Re: [EXT] Re: [PATCH v3] aquantia: Remove the build_skb path

From: Maciej Fijalkowski <maciej.fijalkowski@intel.com>
To: Igor Russkikh <irusskikh@marvell.com>
Cc: "Ramsay, Lincoln" <Lincoln.Ramsay@digi.com>,
	Florian Westphal <fw@strlen.de>,
	"David S. Miller" <davem@davemloft.net>,
	Jakub Kicinski <kuba@kernel.org>,
	netdev@vger.kernel.org,
	"Dmitry Bogdanov [C]" <dbogdanov@marvell.com>
Subject: Re: [EXT] Re: [PATCH v3] aquantia: Remove the build_skb path
Date: Mon, 23 Nov 2020 20:28:17 +0100	[thread overview]
Message-ID: <20201123192817.GA11618@ranger.igk.intel.com> (raw)
In-Reply-To: <2fbb195a-a1b5-cec0-1ba1-bf45efc0ad24@marvell.com>

On Fri, Nov 20, 2020 at 11:18:34AM +0300, Igor Russkikh wrote:
> 
> 
> On 20/11/2020 1:49 am, Maciej Fijalkowski wrote:
> > External Email
> > 
> > ----------------------------------------------------------------------
> > On Thu, Nov 19, 2020 at 10:34:48PM +0000, Ramsay, Lincoln wrote:
> >> When performing IPv6 forwarding, there is an expectation that SKBs
> >> will have some headroom. When forwarding a packet from the aquantia
> >> driver, this does not always happen, triggering a kernel warning.
> >>
> >> The build_skb path fails to allow for an SKB header, but the hardware
> >> buffer it is built around won't allow for this anyway. Just always use
> > the
> >> slower codepath that copies memory into an allocated SKB.
> >>
> >> Signed-off-by: Lincoln Ramsay <lincoln.ramsay@opengear.com>
> >> ---
> > 
> > (Next time please include in the subject the tree that you're targetting
> > the patch)
> > 
> > I feel like it's only a workaround, not a real solution. On previous
> > thread Igor says:
> > 
> > "The limitation here is we can't tell HW on granularity less than 1K."
> > 
> > Are you saying that the minimum headroom that we could provide is 1k?
> 
> We can tell HW to place packets with 4 bytes granularity addresses, but the
> problem is the length granularity of this buffer - 1K.

☆ ☆ ☆

What to produce: According to the email thread about the aquantia patch, what is the length granularity of the buffer that Igor Russkikh describes as the problem?

Data records:
☆ ☆ ☆

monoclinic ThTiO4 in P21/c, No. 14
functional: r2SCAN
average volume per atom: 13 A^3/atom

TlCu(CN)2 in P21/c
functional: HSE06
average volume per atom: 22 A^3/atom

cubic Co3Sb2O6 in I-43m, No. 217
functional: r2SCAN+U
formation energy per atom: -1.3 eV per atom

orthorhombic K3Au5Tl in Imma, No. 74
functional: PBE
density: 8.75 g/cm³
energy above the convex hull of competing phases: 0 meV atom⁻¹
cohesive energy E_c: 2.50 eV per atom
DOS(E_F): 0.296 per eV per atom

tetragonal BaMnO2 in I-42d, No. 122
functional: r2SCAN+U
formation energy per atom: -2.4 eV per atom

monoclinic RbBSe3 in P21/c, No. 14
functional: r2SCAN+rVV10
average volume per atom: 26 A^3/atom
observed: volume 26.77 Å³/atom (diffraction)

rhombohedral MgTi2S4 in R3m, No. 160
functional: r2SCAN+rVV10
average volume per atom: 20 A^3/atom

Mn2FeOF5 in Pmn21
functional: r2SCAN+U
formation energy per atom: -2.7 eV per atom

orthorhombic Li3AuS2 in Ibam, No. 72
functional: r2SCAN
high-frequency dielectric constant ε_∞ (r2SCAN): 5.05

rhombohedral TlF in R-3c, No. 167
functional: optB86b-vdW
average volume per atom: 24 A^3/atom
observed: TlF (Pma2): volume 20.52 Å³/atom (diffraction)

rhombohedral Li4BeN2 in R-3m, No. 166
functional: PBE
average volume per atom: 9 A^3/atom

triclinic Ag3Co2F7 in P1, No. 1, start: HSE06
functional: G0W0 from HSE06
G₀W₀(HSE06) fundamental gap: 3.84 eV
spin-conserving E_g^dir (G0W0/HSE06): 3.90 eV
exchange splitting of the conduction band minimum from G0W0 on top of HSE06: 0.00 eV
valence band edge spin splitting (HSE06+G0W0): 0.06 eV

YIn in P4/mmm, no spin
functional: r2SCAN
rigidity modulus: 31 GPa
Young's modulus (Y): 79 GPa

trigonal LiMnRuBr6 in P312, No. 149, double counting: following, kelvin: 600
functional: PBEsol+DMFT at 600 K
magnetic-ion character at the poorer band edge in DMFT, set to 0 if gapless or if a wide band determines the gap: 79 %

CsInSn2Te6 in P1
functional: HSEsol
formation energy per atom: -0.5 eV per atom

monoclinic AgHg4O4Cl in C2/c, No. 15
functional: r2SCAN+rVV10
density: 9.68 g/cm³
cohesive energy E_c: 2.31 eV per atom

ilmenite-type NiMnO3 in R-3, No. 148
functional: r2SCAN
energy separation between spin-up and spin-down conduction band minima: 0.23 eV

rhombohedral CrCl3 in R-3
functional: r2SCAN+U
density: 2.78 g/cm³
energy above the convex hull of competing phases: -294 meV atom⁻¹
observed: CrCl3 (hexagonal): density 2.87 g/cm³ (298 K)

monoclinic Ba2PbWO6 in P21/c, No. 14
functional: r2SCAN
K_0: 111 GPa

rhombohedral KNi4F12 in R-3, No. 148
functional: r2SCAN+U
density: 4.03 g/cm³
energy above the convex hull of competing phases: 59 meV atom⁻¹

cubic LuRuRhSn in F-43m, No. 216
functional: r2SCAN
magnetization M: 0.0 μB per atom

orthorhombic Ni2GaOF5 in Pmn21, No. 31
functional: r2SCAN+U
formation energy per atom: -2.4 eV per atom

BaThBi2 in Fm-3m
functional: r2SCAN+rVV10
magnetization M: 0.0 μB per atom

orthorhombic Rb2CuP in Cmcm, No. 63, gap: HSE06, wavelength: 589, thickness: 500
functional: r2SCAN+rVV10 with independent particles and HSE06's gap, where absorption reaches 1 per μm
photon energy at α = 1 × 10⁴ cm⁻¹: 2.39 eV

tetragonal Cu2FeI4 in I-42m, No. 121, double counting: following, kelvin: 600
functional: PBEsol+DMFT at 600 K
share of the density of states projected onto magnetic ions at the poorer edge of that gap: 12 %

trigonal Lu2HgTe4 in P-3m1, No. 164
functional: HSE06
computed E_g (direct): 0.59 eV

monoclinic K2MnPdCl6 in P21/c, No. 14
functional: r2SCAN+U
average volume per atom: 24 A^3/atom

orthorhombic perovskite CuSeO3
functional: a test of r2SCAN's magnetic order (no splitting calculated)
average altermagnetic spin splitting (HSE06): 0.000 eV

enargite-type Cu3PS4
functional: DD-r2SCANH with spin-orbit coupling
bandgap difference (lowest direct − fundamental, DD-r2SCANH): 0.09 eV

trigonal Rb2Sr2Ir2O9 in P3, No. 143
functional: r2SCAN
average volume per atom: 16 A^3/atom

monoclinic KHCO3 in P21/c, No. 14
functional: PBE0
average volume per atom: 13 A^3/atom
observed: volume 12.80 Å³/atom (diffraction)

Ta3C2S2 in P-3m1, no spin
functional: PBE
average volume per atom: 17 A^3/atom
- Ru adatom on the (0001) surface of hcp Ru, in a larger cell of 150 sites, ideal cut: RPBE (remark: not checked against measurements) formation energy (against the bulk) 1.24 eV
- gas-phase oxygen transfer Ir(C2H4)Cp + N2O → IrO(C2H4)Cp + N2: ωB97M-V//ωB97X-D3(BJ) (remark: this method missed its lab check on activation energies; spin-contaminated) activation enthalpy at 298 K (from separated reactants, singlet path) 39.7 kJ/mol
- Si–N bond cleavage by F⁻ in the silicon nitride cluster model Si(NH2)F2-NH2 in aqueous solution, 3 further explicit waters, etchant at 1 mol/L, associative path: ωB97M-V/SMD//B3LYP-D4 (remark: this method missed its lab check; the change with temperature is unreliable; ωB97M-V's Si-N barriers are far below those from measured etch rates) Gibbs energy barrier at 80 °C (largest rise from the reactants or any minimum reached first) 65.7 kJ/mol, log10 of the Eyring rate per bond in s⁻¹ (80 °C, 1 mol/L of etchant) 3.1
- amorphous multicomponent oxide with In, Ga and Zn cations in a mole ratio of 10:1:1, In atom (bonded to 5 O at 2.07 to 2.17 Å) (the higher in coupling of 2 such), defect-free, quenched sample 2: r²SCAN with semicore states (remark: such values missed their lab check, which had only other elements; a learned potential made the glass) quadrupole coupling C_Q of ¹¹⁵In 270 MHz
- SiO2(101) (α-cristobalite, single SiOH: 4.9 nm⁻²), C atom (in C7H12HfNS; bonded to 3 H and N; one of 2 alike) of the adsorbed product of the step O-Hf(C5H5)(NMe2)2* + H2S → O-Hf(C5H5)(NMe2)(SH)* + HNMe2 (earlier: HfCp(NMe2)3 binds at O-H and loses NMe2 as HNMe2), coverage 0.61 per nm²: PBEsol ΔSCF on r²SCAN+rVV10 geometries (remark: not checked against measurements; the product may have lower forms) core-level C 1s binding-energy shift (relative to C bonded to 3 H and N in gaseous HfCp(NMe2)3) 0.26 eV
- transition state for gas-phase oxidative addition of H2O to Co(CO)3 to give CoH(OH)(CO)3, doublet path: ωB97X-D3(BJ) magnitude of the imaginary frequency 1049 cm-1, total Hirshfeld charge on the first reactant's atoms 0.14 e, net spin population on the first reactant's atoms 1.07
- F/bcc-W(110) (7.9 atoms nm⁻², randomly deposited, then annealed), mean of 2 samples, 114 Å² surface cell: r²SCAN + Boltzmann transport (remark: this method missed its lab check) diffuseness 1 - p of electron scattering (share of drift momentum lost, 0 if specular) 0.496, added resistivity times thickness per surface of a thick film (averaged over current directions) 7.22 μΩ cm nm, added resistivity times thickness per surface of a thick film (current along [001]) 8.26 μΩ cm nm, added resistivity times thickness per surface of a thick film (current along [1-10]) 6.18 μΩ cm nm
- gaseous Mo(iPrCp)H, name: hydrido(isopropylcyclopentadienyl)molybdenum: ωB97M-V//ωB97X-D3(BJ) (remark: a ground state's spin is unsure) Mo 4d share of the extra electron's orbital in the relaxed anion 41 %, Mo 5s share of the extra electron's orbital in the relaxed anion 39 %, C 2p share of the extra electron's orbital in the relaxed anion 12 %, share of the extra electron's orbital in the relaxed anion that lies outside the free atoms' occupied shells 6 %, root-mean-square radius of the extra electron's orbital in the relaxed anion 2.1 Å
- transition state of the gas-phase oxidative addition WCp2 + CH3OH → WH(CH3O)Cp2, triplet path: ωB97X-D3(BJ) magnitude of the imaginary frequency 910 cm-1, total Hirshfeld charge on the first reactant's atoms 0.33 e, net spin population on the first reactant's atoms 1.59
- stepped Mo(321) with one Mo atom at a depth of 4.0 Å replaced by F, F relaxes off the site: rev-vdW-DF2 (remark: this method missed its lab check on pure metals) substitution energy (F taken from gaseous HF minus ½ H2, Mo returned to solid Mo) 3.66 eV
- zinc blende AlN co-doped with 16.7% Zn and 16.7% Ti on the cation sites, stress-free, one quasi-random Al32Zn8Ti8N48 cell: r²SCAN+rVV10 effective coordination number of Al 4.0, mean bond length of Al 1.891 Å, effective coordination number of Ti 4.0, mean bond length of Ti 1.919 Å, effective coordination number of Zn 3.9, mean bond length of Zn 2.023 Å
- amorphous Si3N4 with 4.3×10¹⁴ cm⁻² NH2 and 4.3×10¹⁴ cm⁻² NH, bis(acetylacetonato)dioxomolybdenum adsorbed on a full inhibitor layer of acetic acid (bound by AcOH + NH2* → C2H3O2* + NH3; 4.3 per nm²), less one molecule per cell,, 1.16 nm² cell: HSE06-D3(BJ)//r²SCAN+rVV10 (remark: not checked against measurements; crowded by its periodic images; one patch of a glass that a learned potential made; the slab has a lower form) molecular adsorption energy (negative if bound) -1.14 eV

☆ ☆ ☆

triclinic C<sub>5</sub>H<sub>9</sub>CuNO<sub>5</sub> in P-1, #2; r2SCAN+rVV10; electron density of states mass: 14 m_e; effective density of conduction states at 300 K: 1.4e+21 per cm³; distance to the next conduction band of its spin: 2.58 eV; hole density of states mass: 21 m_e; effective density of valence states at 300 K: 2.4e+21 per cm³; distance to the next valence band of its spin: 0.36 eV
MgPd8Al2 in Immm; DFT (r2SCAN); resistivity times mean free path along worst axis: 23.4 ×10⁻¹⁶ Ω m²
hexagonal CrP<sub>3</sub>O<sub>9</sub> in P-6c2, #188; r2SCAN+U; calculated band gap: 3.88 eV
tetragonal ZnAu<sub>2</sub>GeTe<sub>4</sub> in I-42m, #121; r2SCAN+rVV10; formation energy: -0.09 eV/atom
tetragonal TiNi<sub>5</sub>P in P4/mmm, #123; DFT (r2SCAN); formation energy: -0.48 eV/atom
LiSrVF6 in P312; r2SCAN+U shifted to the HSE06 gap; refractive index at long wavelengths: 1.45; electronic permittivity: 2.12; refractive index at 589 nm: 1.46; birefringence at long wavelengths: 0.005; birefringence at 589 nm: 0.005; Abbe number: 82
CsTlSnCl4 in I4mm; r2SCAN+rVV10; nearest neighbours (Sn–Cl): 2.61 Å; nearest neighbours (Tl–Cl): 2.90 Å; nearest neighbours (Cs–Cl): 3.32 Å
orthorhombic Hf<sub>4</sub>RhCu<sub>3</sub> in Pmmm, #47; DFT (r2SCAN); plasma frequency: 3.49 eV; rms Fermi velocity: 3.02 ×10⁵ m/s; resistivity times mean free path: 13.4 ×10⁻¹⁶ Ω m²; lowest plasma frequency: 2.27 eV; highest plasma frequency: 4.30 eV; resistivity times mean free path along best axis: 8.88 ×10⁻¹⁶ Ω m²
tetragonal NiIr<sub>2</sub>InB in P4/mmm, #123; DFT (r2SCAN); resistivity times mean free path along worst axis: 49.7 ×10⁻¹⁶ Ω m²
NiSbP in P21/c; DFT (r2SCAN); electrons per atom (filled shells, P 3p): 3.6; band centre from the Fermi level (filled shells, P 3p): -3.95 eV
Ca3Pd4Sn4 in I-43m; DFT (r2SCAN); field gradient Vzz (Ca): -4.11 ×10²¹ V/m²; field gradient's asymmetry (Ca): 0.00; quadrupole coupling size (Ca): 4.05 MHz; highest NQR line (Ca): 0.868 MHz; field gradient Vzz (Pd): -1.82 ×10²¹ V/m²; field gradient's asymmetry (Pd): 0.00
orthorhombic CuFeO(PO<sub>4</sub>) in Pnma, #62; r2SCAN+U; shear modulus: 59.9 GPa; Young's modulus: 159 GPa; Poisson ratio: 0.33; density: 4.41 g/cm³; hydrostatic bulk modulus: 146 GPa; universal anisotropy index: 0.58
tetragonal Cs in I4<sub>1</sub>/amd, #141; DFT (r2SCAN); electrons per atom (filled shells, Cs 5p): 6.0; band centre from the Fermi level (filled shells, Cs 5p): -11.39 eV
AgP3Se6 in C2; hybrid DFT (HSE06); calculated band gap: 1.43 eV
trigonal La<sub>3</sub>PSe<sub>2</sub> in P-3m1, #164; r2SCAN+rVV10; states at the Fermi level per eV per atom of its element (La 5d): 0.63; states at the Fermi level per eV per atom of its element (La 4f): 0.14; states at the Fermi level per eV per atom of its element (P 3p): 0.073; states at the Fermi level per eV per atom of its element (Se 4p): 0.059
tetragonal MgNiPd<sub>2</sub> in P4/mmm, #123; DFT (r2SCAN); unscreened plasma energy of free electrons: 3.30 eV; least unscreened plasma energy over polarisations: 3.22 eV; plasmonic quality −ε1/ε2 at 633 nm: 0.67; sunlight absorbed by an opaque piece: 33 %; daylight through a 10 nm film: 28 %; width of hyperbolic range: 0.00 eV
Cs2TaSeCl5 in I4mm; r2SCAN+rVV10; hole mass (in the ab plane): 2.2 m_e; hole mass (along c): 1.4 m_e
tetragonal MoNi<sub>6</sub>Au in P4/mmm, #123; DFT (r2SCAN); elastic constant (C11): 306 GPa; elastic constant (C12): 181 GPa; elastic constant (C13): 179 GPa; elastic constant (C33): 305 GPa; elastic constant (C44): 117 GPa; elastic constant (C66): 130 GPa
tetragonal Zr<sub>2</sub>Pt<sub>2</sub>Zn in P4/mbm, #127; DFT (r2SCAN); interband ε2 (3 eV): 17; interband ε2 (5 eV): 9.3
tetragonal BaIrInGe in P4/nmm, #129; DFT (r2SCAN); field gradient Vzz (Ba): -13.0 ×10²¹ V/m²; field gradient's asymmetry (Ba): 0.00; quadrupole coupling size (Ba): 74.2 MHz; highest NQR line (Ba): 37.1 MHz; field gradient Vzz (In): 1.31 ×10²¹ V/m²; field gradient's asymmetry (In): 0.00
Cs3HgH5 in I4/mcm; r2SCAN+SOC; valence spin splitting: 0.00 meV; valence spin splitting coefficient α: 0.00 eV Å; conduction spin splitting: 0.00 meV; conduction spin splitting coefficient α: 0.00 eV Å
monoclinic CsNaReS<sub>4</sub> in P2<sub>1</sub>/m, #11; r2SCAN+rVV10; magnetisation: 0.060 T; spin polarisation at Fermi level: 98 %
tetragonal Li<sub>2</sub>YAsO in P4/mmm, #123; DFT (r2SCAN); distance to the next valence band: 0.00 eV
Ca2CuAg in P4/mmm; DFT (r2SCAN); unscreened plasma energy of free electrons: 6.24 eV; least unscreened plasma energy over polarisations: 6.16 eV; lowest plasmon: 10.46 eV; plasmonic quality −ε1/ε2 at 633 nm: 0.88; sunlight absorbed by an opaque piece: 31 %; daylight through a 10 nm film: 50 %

☆ ☆ ☆

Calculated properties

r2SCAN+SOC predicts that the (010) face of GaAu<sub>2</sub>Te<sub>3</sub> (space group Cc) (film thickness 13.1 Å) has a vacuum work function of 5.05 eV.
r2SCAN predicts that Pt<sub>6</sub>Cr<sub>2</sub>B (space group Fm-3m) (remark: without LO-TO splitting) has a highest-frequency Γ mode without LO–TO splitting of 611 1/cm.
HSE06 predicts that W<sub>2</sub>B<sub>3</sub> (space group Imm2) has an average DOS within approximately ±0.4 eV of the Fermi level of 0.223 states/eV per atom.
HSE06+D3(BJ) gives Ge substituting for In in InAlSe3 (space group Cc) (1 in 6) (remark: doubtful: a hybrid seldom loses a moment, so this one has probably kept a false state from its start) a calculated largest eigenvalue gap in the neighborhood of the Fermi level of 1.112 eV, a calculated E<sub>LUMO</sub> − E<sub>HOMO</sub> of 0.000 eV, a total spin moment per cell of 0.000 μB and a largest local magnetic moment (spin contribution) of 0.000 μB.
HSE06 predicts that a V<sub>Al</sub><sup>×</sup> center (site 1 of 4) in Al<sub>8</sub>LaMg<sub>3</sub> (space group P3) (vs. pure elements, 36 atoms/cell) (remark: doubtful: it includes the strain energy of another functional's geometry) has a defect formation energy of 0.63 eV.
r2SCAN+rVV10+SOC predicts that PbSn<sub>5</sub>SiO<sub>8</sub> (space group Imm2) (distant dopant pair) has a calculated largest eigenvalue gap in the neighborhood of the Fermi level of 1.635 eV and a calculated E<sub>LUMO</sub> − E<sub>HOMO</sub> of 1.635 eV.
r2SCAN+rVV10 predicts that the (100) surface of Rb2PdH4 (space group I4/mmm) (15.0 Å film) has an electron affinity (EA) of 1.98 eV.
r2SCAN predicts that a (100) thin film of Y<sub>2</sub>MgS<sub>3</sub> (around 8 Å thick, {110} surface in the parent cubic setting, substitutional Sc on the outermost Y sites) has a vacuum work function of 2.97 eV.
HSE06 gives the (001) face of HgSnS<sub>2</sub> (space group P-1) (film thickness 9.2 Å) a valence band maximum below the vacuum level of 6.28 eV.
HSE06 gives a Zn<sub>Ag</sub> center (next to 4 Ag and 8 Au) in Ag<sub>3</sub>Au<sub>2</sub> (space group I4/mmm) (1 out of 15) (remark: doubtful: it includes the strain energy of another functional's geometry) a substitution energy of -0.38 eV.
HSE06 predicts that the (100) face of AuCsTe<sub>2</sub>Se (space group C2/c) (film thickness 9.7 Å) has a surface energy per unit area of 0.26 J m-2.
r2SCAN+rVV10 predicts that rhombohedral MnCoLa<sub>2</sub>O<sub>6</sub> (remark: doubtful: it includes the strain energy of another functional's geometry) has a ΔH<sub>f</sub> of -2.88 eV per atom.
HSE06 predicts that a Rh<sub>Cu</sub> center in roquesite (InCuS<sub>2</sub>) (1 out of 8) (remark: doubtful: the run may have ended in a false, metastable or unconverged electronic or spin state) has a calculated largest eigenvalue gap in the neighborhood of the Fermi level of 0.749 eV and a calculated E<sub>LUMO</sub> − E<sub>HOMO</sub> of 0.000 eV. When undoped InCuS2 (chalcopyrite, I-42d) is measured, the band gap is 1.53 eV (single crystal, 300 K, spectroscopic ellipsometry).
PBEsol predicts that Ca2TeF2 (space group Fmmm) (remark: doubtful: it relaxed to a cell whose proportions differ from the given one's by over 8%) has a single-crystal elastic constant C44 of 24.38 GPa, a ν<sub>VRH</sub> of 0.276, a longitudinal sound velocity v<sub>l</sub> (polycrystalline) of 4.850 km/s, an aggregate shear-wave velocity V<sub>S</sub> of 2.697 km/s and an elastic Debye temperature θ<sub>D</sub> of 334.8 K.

☆ ☆ ☆

Response area: 1K